No, I do not mean to imply from this that well-ensconced NE Heights schools get better infrastructural service than South Valley schools. I’m sure Andrea Schoellkopf’s story in the Journal doesn’t mean to imply that either. Still, as a South Valley resident (and I apologize for constantly mentioning this), it’s hard not to repeatedly infer from news reports and reality in general that we “just don’t get nice things” quite as regularly as other parts of town.
Which, of course, gets me to this year’s version of the annual “South Valley should be its own city” story I ran across on KRQE-TV yesterday afternoon. If you read the linked text version of the story, you get this really funny line in reference to whether SV folks think ABQ secession is a good idea, namely:
“Many residents there certainly think so.”

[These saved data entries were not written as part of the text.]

According to AMSET without the carriers' screening of phonons (r2SCAN's bands fitted to HSE06's, with spin-orbit coupling), ilmenite-type CuVO3 [R-3] has an n-type carrier mobility at 900 K computed with AMSET of 1 cm2/V·s, a maximum n-type power factor at 900 K (AMSET) of 7.5 μW/(cm K²), a thermoelectric power from AMSET for 10¹⁹ electrons/cm³ at 900 K of -652 uV/K, a peak dimensionless figure of merit for electron carriers at 900 K with an assumed phonon thermal conductivity κ_ph of 0.60, a second-best-axis μ_n at 900 K computed with AMSET of 1 cm2/V·s and an electron POP scattering rate at 900 K (undoped crystal) of 378.1 per ps. At the AMSET without the carriers' screening of phonons (r2SCAN's bands fitted to HSE06's, with spin-orbit coupling) level, SnSe5 [C2/m] shows an n-type carrier mobility at 900 K computed with AMSET of 16 cm2/V·s, a maximum n-type power factor at 900 K (AMSET) of 18.7 μW/(cm K²), a thermoelectric power from AMSET for 10¹⁹ electrons/cm³ at 900 K of -437 uV/K, a peak dimensionless figure of merit for electron carriers at 900 K with an assumed phonon thermal conductivity κ_ph of 0.96, a second-best-axis μ_n at 900 K computed with AMSET of 21 cm2/V·s and an electron POP scattering rate at 900 K (undoped crystal) of 269.2 per ps. According to AMSET, without screening, in r2SCAN with spin-orbit coupling, CdInAlTe4 [I-4] (temperature: 900, carriers: electrons, doping: 19) has an n-type carrier mobility at 900 K computed with AMSET of 16 cm2/V·s, a thermoelectric power from AMSET for 10¹⁹ electrons/cm³ at 900 K of -425 uV/K and a maximum n-type power factor at 900 K (AMSET) of 13.6 μW/(cm K²). At the AMSET without the carriers' screening of phonons (r2SCAN's bands fitted to HSE06's, with spin-orbit coupling) level, CdBeS2 [I-42d] shows an n-type carrier mobility at 900 K computed with AMSET of 24 cm2/V·s, a maximum n-type power factor at 900 K (AMSET) of 3.8 μW/(cm K²), a thermoelectric power from AMSET for 10¹⁹ electrons/cm³ at 900 K of -279 uV/K, a peak dimensionless figure of merit for electron carriers at 900 K with an assumed phonon thermal conductivity κ_ph of 0.28, a second-best-axis μ_n at 900 K computed with AMSET of 25 cm2/V·s and an electron POP scattering rate at 900 K (undoped crystal) of 214.5 per ps. At the AMSET without the carriers' screening of phonons (r2SCAN's bands fitted to HSE06's, with spin-orbit coupling) level, Cu2Zn3Sb4O16 [P1] shows an n-type carrier mobility at 900 K computed with AMSET of 0.0 cm2/V·s, a maximum n-type power factor at 900 K (AMSET) of 0.2 μW/(cm K²), a thermoelectric power from AMSET for 10¹⁹ electrons/cm³ at 900 K of -508 uV/K, a peak dimensionless figure of merit for electron carriers at 900 K with an assumed phonon thermal conductivity κ_ph of 0.02, a second-best-axis μ_n at 900 K computed with AMSET of 0.0 cm2/V·s and an electron POP scattering rate at 900 K (undoped crystal) of 1239.1 per ps. At the AMSET without the carriers' screening of phonons (r2SCAN's bands fitted to HSE06's, with spin-orbit coupling) level, In3GaO6 [R3] (temperature: 900, bands: hse06, carriers: electrons, doping: 19) shows an n-type carrier mobility at 900 K computed with AMSET of 29 cm2/V·s, a second-best-axis μ_n at 900 K computed with AMSET of 30 cm2/V·s, a fraction of electron scattering due to polar phonons in the pure crystal at 900 K of 98 %, an electron POP scattering rate at 900 K (undoped crystal) of 251.3 per ps, a μ_n from AMSET at 900 K and 10¹⁹ electrons/cm³ of 25 cm2/V·s and an electron conductivity σ_n at 900 K (10¹⁹ electrons/cm³, AMSET) of 40 S/cm. At the AMSET without the carriers' screening of phonons (r2SCAN's bands fitted to HSE06's, with spin-orbit coupling) level, monoclinic gallium sesquioxide shows an n-type carrier mobility at 900 K computed with AMSET of 18 cm2/V·s, a maximum n-type power factor at 900 K (AMSET) of 2.5 μW/(cm K²), a thermoelectric power from AMSET for 10¹⁹ electrons/cm³ at 900 K of -257 uV/K, a peak dimensionless figure of merit for electron carriers at 900 K with an assumed phonon thermal conductivity κ_ph of 0.18, a second-best-axis μ_n at 900 K computed with AMSET of 18 cm2/V·s and an electron POP scattering rate at 900 K (undoped crystal) of 327.2 per ps. At the AMSET without the carriers' screening of phonons (r2SCAN's bands fitted to HSE06's, with spin-orbit coupling) level, Zn3SeS2 [Cc] shows an n-type carrier mobility at 900 K computed with AMSET of 57 cm2/V·s, a maximum n-type power factor at 900 K (AMSET) of 4.7 μW/(cm K²), a thermoelectric power from AMSET for 10¹⁹ electrons/cm³ at 900 K of -227 uV/K, a peak dimensionless figure of merit for electron carriers at 900 K with an assumed phonon thermal conductivity κ_ph of 0.33, a second-best-axis μ_n at 900 K computed with AMSET of 56 cm2/V·s and an electron POP scattering rate at 900 K (undoped crystal) of 144.0 per ps.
crystal & symmetry & case & functional & remark & result & lab value \\
\hline
CuAl & P6̄m2, No. 187 & uniaxial strain ∥ [11̄00]: +2% & PET-MAD-S 1.6 (machine-learned potential) & without LO-TO splitting & highest-frequency Γ mode without LO–TO splitting 312 cm⁻¹ & - \\
ordered TiSe₀.₇₅Te₁.₂₅ & P3m1, No. 156 & in the unit cell of Mo₄Se₃Te₅ & rev-vdW-DF2 & - & N(E) within ~0.4 eV of EF 0.807 states/eV per atom & - \\
Ga₇P₂As₅ & R3m, No. 160 & - & DFT (LDA) & - & mh* (harmonic average over directions) 0.087 m_0 & - \\
SnHfS₄ & P3m1, No. 156 & [11̄00]–[112̄0] shear strain: +2.25% & GW (G₀W₀@PBE) & - & calculated band gap 1.9 eV & - \\
KFeSe2 & C2/c & +2% biaxial strain in the (001) plane, other dimensions held & DFT (r2SCAN) & - & max. atomic spin moment ms 3.357 μ_B; E_strained − E_unstrained 2.632 meV per atom; half-trace of the in-plane stress tensor (compression negative) 0.689 GPa & unstrained KFeSe2 (C2/c): ordered moment = 3 μB (for Fe, moment perpendicular to chain) \\
PdNa₂C₂ & P3̄m1, No. 164 & under 2.5 GPa pressure & BLYP & - & mean atomic volume 18 Å^3/atom & - \\
VWSe₄ & Cmmm, No. 65 & - & DFT-PBE & - & magnetic moment per atom 0.1 Bohr magnetons per atom & - \\
Sc₂BiLaO₆ & R32, No. 155 & - & RPBE & - & mean atomic volume 14 Å^3/atom & - \\
antifluorite dicalcium stannide & - & - & PET-OMat-S (machine-learned potential) & - & Hill shear modulus 20.55 GPa; Young's modulus (Voigt–Reuss–Hill average) 50.35 GPa; C11 63.42 GPa; C12 14.05 GPa; C44 18.18 GPa; νH 0.225 & - \\
ordered CuCl₀.₅I₀.₅ & P4mm, No. 99 & - & MACE-MPA-0+D3(BJ) (machine-learned potential) & - & mean atomic volume 21 Å^3/atom & - \\
ZnSiN₂ (zinc silicon nitride) & R3m, No. 160 & - & GW (G₀W₀@PBE) & - & calculated band gap 1.8 eV & - \\
fluorite titania & - & - & DFT-PBEsol & doubtful: it includes the strain energy of another functional's geometry & relative energy (anatase structure taken as zero) 256.2 meV per atom & - \\
wurtzite cadmium selenide & P6₃mc, No. 186 & -1.6% biaxial strain parallel to (0001) & PW91 & - & mean atomic volume 29 Å^3/atom & unstrained CdSe (P63mc): volume = 28.05 Å³/atom (diffraction) \\
PbTiSrBaO₆ & Pmm2, No. 25 & - & DFT (r2SCAN) & - & calculated direct gap Eg,dir 2.238 eV & - \\
Ag₃Ca₃AsP₂ & P6̄2c, No. 190 & - & DFT (LDA) & - & calculated band gap 0.0 eV & - \\
Ag2Se & Fm-3m & -2.4% biaxial strain in the (001) plane & PBE+D3(BJ) & - & E_strained − E_unstrained 0.361 meV per atom; half-trace of the in-plane stress tensor (compression negative) -0.136 GPa & - \\
SnAu₂La₂As & P6̄m2, No. 187 & - & DFT-PBE & - & mean atomic volume 26 Å^3/atom & - \\
Y₂La₄O₉ & C2/m, No. 12 & - & DFT-PBE & - & lattice constant a 13.90 angstrom; unit cell dimension b 3.865 angstrom; unit-cell edge length c 9.038 angstrom; mass density 6.166 g/cm^3; average nearest-neighbor distance 2.326 angstrom; conventional unit-cell parameter β 103.3 deg & - \\
skutterudite Ru₄CeP₁₂ & - & - & DFT (LDA) & - & mean atomic volume 15 Å^3/atom & - \\
B1 tin carbide & - & - & SevenNet-l3i5 (machine-learned potential) & - & mean atomic volume 14 Å^3/atom & - \\
AlBNAs & P6̄m2, No. 187 & - & r2SCAN+D3(BJ) & - & calculated direct gap Eg,dir 0.551 eV & - \\
GaNi₂Eu & Pnma, No. 62 & - & PBE+U & - & magnetic moment per atom 1.8 Bohr magnetons per atom & - \\
AlGa₂As₃ & Imm2, No. 44 & +2% biaxial strain parallel to (001) & PET-OMAD-S+D3(BJ) (machine-learned potential) & - & minimum optical phonon frequency ω_min at the Γ point (imaginary modes negative) 70.97 cm⁻¹ & - \\
Ge3Si3N8 & P-6 & +3% uniaxial strain along [0001], other dimensions held & PBE0@PBE & - & calculated direct gap Eg,dir 5.214 eV & - \\
Ti₂PbBaO₆ & Pm, No. 6 & - & DFT-PBE & - & calculated direct gap Eg,dir 1.992 eV & - \\
LaSnAlTiO6 & F-43m & - & DFT-PBE & - & calculated direct gap Eg,dir 2.147 eV & - \\
Ta₄SrEu₃O₁₄ & Immm, No. 71 & - & PBE+U & - & lattice constant a 4.007 angstrom; unit cell dimension b 7.825 angstrom; unit-cell edge length c 19.80 angstrom & - \\
SbInNi₂O₆ & R3, No. 146 & - & HSE03 & - & calculated direct gap Eg,dir 2.421 eV; max. atomic spin moment ms 1.683 μ_B & ordered moment = 1.89 μB (trigonal corundum-related Ni3TeO6 type, for Ni, 1.7 K, neutron powder diffraction) \\
InGaAsSb & P3m1 & - & CHGNet 0.3.0 (machine-learned potential) & - & minimum optical phonon frequency ω_min at the Γ point (imaginary modes negative) 23.08 cm⁻¹ & - \\
AlFeSr₂O₅ & Ima2, No. 46 & - & DFT (r2SCAN) & - & magnetic moment per atom 0.0 Bohr magnetons per atom & - \\
NaBiS₂ (sodium bismuth sulfide) & Cccm, No. 66 & - & r2SCAN+D3(BJ) & doubtful & mh* (harmonic average over directions) 0.220 m_0 & - \\
VZr₂Se₆ & - & 2D slab & hybrid DFT (HSE06) & - & max. atomic spin moment ms 1.582 μ_B & - \\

I can almost see my old social science statistics professor’s head explode when reading sentences like “many residents there certainly think so”. One wonders, as my old professor always did, what the “sample size” and “question construction” employed by the KRQE reporter was to come up with that tasty assertion.
I digress and nitpick (always a bad combination). But something needs to be done to address the easily defensible contention that the South Valley gets the short end of the “nice things” stick ’round these parts. Maybe instead of splitting up APS and/or making the South Valley a city (fiefdom, principality, province, whatever), we SVers should just do a better job of twisting the arms of the existing political entities to get what we want and need. That is, if we could only agree on what it is we want and need. Splitting off from APS/ABQ might prove to show we’re not nearly as unified as “many residents there certainly think so” might imply.